Read that sentence again. A country is choosing to reduce water for farms so that chip factories can keep running.

That’s not a hypothetical future scenario. That’s happening now. In 2021. The choice between food and semiconductors is already being made, and semiconductors are winning.

TSMC has been investing in water recycling and reclamation. They claim to recycle about 90% of the water they use. That’s impressive, genuinely. But 10% of 156,000 tons per day is still 15,600 tons of fresh water consumed daily by a single facility.

And they’re building more fabs. Not fewer. The demand for chips is growing exponentially. Each new process node requires more water per wafer, not less. The 3nm process is more water-intensive than 5nm, which was more intensive than 7nm.

The hidden cost of every chip

I’ve written before about how the entire world runs on silicon made by a handful of companies in East Asia. The geopolitical concentration of chip manufacturing is a recognized risk. People talk about it. Governments are responding with plans for domestic fabs.

But the water issue is barely discussed.

Every chip in your phone, your laptop, your car, your refrigerator consumed thousands of gallons of ultra-pure water during manufacturing. Every GPU training an AI model. Every processor running a self-driving car. Every chip in every device on Earth passed through a factory that uses more water than a small city.

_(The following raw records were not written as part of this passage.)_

Simulation summary

formula, symmetry, system, theory, remark, highest phonon wavenumber at q = 0 (without LO–TO splitting) [cm⁻¹]
HfRhPdAg, Pmmm, -, DFT (r2SCAN), without LO-TO splitting, 213
LuSc2InN4, Pmmm, -, PET-OMat-S (machine-learned potential), without LO-TO splitting, 585
La2Ru2GeSi, "P4mm, tetragonal", -, hybrid DFT (HSE06), without LO-TO splitting, 347
ZnSiO3, R3c, -, rigid-ion Morse (force field), without LO-TO splitting, 936
PtNO2F6, "Cmmm, orthorhombic", at 3 GPa, r2SCAN+D3(BJ), without LO-TO splitting, 2453
Zr8Co2FeNi, "P422, tetragonal", -, PET-OMat-S (machine-learned potential), without LO-TO splitting, 224
CuC2NH2Br, "P-1, triclinic", -, r2SCAN+D3(BJ), without LO-TO splitting, 3191
Sc4As3Se, "Pm-3m, cubic", -, PET-OMAD-S (machine-learned potential), without LO-TO splitting, 252
VTiSiC3, "P3m1, trigonal", "[11-20], [1-100] shear strain component = +3.6%", PET-OMAD-S (machine-learned potential), without LO-TO splitting, 779
V2MoFe, "Fm-3m, cubic", -, DFT-PBEsol, without LO-TO splitting, 269
NOClF4, "I4cm, tetragonal", at 3 GPa, PET-OMAD-S+D3(BJ) (machine-learned potential), without LO-TO splitting, 2229
CaC2-type yttrium dicarbide, -, under uniaxial strain of -2% in the [110] direction, CHGNet 0.3.0 (machine-learned potential), without LO-TO splitting, 1616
{"formula": "a-SiO2 surface at a coverage of 4.1 OH/nm²", "case": "band of the bend of OH bonded to Si (mixed with the Si-O stretch of OH bonded to Si; motion of the slab's own bonds; the 2nd highest in wavenumber of 4 such; one mode per cell) at the reacting site before the step O-H* + Hf(NEtMe)4 → O-Hf(NEtMe)3* + HNEtMe, 1.5 nm² surface cell", "xc": "GGA-PBEsol", "remark": "not checked against measurements; one small patch, and a learned potential made the glass; rough, from few k-points", "infrared intensity (per cell, summed over both in-plane directions) [km/mol]": 41}
{"formula": "Si(001)(2×1)-H", "case": "band of the bend of GeH bonded to two Si (mixed with the bend of H bonded to Ge and Si; the higher in wavenumber of 2 such; one mode per cell) at the reacting site after the step H* + H* → H2(g) (with both atoms from the first of two neighbouring top atoms that aren't dimerised (SiH-H and GeH-H); each site atom also has an outer H), 2.4 nm² surface cell", "xc": "rev-vdW-DF2", "remark": "not checked against measurements; the product may have lower forms", "infrared intensity (per cell, field normal to the surface) [km/mol]": 0.0}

First-principles data

1. PtSnS₄ [P3̄m1, no. 164], neutral S monovacancy (V_S) (site 1 of 4), supercell of 36 atoms: TM computed largest energy gap near the Fermi level 0.714 eV, computed energy separation between the highest filled and lowest empty states 0.714 eV
2. MoW₅V₆ [C2/m, no. 12]: r2SCAN+SOC mean density of states in a window of roughly ±0.4 eV centred on EF 0.887 states/eV per atom
3. Mo₂SSe₂Te [P6̄m2, no. 187], neutral Mo-on-Se antisite (Mo_Se) (site 1 of 2), supercell of 36 atoms: rVV10 (remark: doubtful: the moment doesn't fit the electron count, so bands are partly filled on this k-mesh) total spin moment per cell 1.134 μ_B, largest atomic spin magnetic moment 0.577 μ_B
4. Al₆CuTa [P4/mmm, no. 123], neutral Al monovacancy (V_Al) (next to 8 Al and 4 Cu), supercell of 32 atoms: HSE06 hybrid DFT mean density of states in a window of roughly ±0.4 eV centred on EF 0.402 states/eV per atom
r2SCAN+rVV10 predicts that orthorhombic C12H12HoNaO12 (110) [C2221, #20] (terminated by 2 H (out of H2O), with O (out of H2O) and H beneath, from the bulk band edges) (remark: 4f levels left out) has an electron affinity of 3.6 eV.
PBE0 gives a nearest-neighbor C_O–Hf_Ga pair in beta-Ga2O3 (remark: C_O–Hf_Ga(+5) may not be converged; the host may rearrange around C_O–Hf_Ga(+5)) a binding energy (positive if they attract) (C_O(+4) + Hf_Ga(+1) → C_O–Hf_Ga(+5)) of -2.11 eV.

And that water came from somewhere.

In Taiwan, it came from reservoirs that are running low. In Arizona, where TSMC is building a new fab, it’ll come from a state that’s already fighting over water rights from the Colorado River. In Europe, where Intel is planning a mega-fab, water sourcing will depend on a continent that just experienced record heat waves and drought.

The paradox

The chips we need to solve climate change (sensors, renewable energy controllers, EV power systems, smart grid processors) are manufactured in a process that puts enormous pressure on water systems that are already strained by climate change.

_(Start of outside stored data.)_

compound; space group; system; method; result
Sr2SiCO6; #155; biaxial ε_∥ = +2%, (0001) plane; DFT (PBE); "ΔE vs. the undeformed cell 3.915 meV per atom; mean in-plane stress (negative in compression) 2.049 GPa"
Ti4ZnPbC2; #187; uniaxial strain ε = -1% along [11-20]; DFT (PBE); "ΔE vs. the undeformed cell 1.159 meV per atom; uniaxial stress (+ tensile, − compressive) -2.474 GPa"
hexagonal diamond Si; P63/mmc; -0.5% uniaxial strain along [1-100]; PET-OMat-S (machine-learned potential); "ΔE vs. the undeformed cell 0.247 meV per atom; uniaxial stress (+ tensile, − compressive) -0.801 GPa"
eta-AuSn4; Ccce; -0.8% biaxial strain in the (010) plane; PET-OMAD-S (machine-learned potential); "ΔE vs. the undeformed cell 0.743 meV per atom; mean in-plane stress (negative in compression) -0.607 GPa"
Calculated properties

Compound  Space group  Case  Theory  Remark  Result  experiment
Ba₂PtAl(112̄0)  R3m  4.4 Å thick film  PBEsol  -  surface energy 0.51 J/m²  -
Sc₂CoGa(110)  Fm3̄m  9.0 Å thick film  r2SCAN  not the ground state; doubtful  work function φ 3.66 eV  -
L12-ordered Fe₃Pt  -  substitutional Ir on the Pt site, on 1 of 8 sublattice sites  r2SCAN  -  lattice constant a 3.743 angstrom; average of the 12 shortest interatomic distances from the doping site 2.644 angstrom; relative change in mean atomic volume -0.041 %  -
delafossite silver gallium oxide  R3̄m  substitutional Al on the Ag site, on 1 of 7 sublattice sites  SCAN+rVV10  -  computed largest energy gap near the Fermi level 0.536 eV; computed gap between the highest occupied and lowest unoccupied levels 0.536 eV  undoped AgGaO2 (α, delafossite, R-3m): band gap = 2.38 eV
Ti₄AgCu₃Al₄  Amm2  neutral Ti vacancy (next to 2 Ag, 7 Al, 3 Cu and 4 Ti), relative to the pure elements, supercell of 36 atoms  HSE06  doubtful: it includes the strain energy of another functional's geometry  E_form 2.84 eV  -
InRhF₆  C2/m  -  r²SCAN-L  doubtful  electron effective mass m* 2.07 m₀  -
Sr₄Ir₂O₉  P3̄m1  -  PBEsol  -  formation energy from the elements -1.95 eV per atom  -
CoPd2  Immm  (001) surface, 12.1 Å film  r2SCAN  -  work function φ 4.38 eV  -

First-principles data

| compound | symmetry | method | refractive index by PBEsol's electronic permittivity | lowest phonon that joins the band edges [meV] |
|---|---|---|---|---|
| ordered W₀.₅Mo₀.₅O₃ | Pm, no. 6 | PBEsol | 2.37 | 10.2 |
| SrPbB₂O₆ | R3̄, no. 148 | PBEsol | 1.98 | 8.1 |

DFT results

[r2SCAN+rVV10] WMoSi4 (Cmmm), (010) surface, 7.8 Å film: density of states N(E) averaged over approximately E_F ± 0.2 eV = 0.360 states/eV per atom
[GGA-PBEsol] (100) PtTiSi2 surface (Pmn21, no. 31), 5.3 Å film: density of states N(E) averaged over approximately E_F ± 0.2 eV = 0.920 states/eV per atom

Computed values

a-InGaZnO4 (cooling rate 270 K/ps), O atom (neighbours Zn at 1.96 Å (which has 4 O), Zn at 1.97 Å (3 O), Ga at 2.11 Å (5 O), In at 2.19 Å (6 O); 3.38 Å from the defect) at an O vacancy holding one H (charge -1; as H on metal; the missing O was bonded to 1 In, 1 Ga and 2 Zn; nearest metals Ga at 1.9 Å, Zn at 2.1 Å, In at 2.3 Å, Ga at 2.4 Å and Zn at 2.5 Å) by HSE06 ΔSCF on r2SCAN geometries (remark: not checked against measurements; a learned potential made the glass; metals trap two of the electrons, and in HSE06 such forms are almost never as stable as charge +1; without the cell's charged background, about 0.2 eV higher per unit of positive charge) -> O 1s XPS binding energy shift vs. the mean over O atoms in the defect-free film 0.01 eV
DFT results

| formula | space group | system | method | remark | result | experiment |
|---|---|---|---|---|---|---|
| LiHg$_{2}$AlSe$_{4}$ | I$\bar{4}$ | +2% biaxial strain in the (110) plane | LC-ωPBE+SOC | - | computed E$_{g}$^dir 5.989 eV | - |
| Pt$_{3}$Rh | Pm$\bar{3}$m | - | PBEsol+DMFT | - | max. long-lived d moment (PM state) 0.251 μB; maximum instantaneous local moment of a d shell 1.298 μB; quasiparticle mass enhancement factor m*/m$_{b}$ 1.100 | - |
| LaHgO$_{6}$I | P312 | - | MS1 | - | direction-averaged hole mass m$_{h}$ (harmonic mean) 3.511 mₑ | - |
| CoI$_{3}$ | R$\bar{3}$ | - | r2SCAN+rVV10 | - | lattice constant a 6.643 Å; c-axis length 19.46 Å; crystal density 5.888 g/cm^3; mean NN distance 2.591 Å; shortest bond length from I to its first coordination sphere 2.591 Å; longest I bond length in the first coordination shell 2.595 Å | - |
| Li$_{3}$Sc$_{3}$Ag$_{3}$AlGa$_{2}$ | Imm2 | - | r2SCAN | - | Ga–neighbour distance averaged over the 8 closest atoms 2.784 Å | - |
| AgAlSe$_{2}$ (silver aluminium selenide) | P$\bar{4}$m2 | +1.5% biaxial strain in the (001) plane, other dimensions held | PBEsol | - | computed E$_{g}$^dir 0.564 eV | unstrained AgAlSe2 (I-42d): band gap = 2.55 eV |
| GeIn$_{2}$Te$_{4}$ | R3m | - | rVV10 | - | average volume per atom 32 Å³/atom | - |
| GaAl$_{3}$N$_{4}$ | P$\bar{4}$3m | +0.75% biaxial strain in the (111) plane | PBEsol on HSE06 bands + spin-orbit coupling | doubtful | directionally averaged hole mobility at 300 K 39.42 cm²/Vs; μ$_{p}$ normal to the strained plane at 300 K 82.53 cm²/Vs | - |
| AlSiS | R-3m | -0.75% biaxial strain in the (0001) plane | r2SCAN+rVV10 | - | E(ε) − E(0) 1.282 meV atom⁻¹; avg. in-plane stress (+ = tension) -1.261 GPa | - |
| CsAcSe$_{2}$ | P6$_{3}$/mmc | +1.6% biaxial strain in the (11-20) plane | PBEsol | - | computed E$_{g}$^dir 2.424 eV | - |
| YScZnNi | F-43m | - | PBEsol | - | DOS within ~0.2 eV of E$_{F}$ 0.638 states/eV per atom; average electron speed at the Fermi level 4.009 10⁵ m/s; shear modulus (VRH average) 22.69 GPa; isotropic Young's modulus in the Voigt–Reuss–Hill (VRH) scheme 62.71 GPa; elastic stiffness constant C$_{11}$ 135.2 GPa; elastic stiffness constant C$_{12}$ 65.06 GPa | - |
| ZrTaN | P4/nmm | - | r2SCAN+rVV10+SOC | - | computed band gap 0.0 eV | - |
| Al$_{7}$N$_{3}$Sb$_{4}$ | R3 | - | PET-OMat-S (machine-learned potential) | - | heat of formation -0.4 eV per atom | - |
| LuAl$_{2}$GaN$_{4}$ | Pmm2 | - | HSE06 | - | computed E$_{g}$^dir 3.806 eV | - |
| spinel cadmium aluminate | - | - | r2SCAN+D3(BJ) | - | average volume per atom 10 Å³/atom | - |
| Ti$_{2}$MoGe$_{2}$ | C2/m | - | HSE06 | - | heat of formation -0.2 eV per atom | - |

DFT results

orthorhombic GeS [Pnma] by rev-vdW-DF2 -> conduction-band effective mass 0.26 m0
half-Heusler NiScSb [F-43m] by r2SCAN -> unit cell dimension a 6.084 Å; vs experiment: a = 6.065 Å (MgAgAs type (half-Heusler))
ordered In₀.₅Ga₀.₅N [P-4m2], V_{Ga}[0], 32-atom supercell by PBEsol -> mean outward displacement of first-shell atoms from the defect site 0.323 Å, largest atomic shift in the host crystal 0.325 Å
hcp aluminum(11-20) slab, 4.3 Å slab by PBEsol -> calculated energy band gap 0.00 eV; vs experiment: bulk Al (Fm-3m): band gap 0 eV (a metal, no gap)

I don’t have a clean resolution for this paradox. The world needs more chips. Making more chips requires more water. Climate change is reducing water availability. The chips are needed partly to address climate change. Round and round.

IEEE Spectrum published an analysis of the semiconductor water footprint last year that should have been front-page news. It wasn’t.

What I think about

When I think about the chip industry, I used to think about transistors. Nanometers. Moore’s Law. The beautiful precision of lithography. I still do.

But now I also think about water. About a river in southern Taiwan feeding a purification plant feeding a fab feeding your phone. About the farmer downstream who got less water this year so that the fab could keep running.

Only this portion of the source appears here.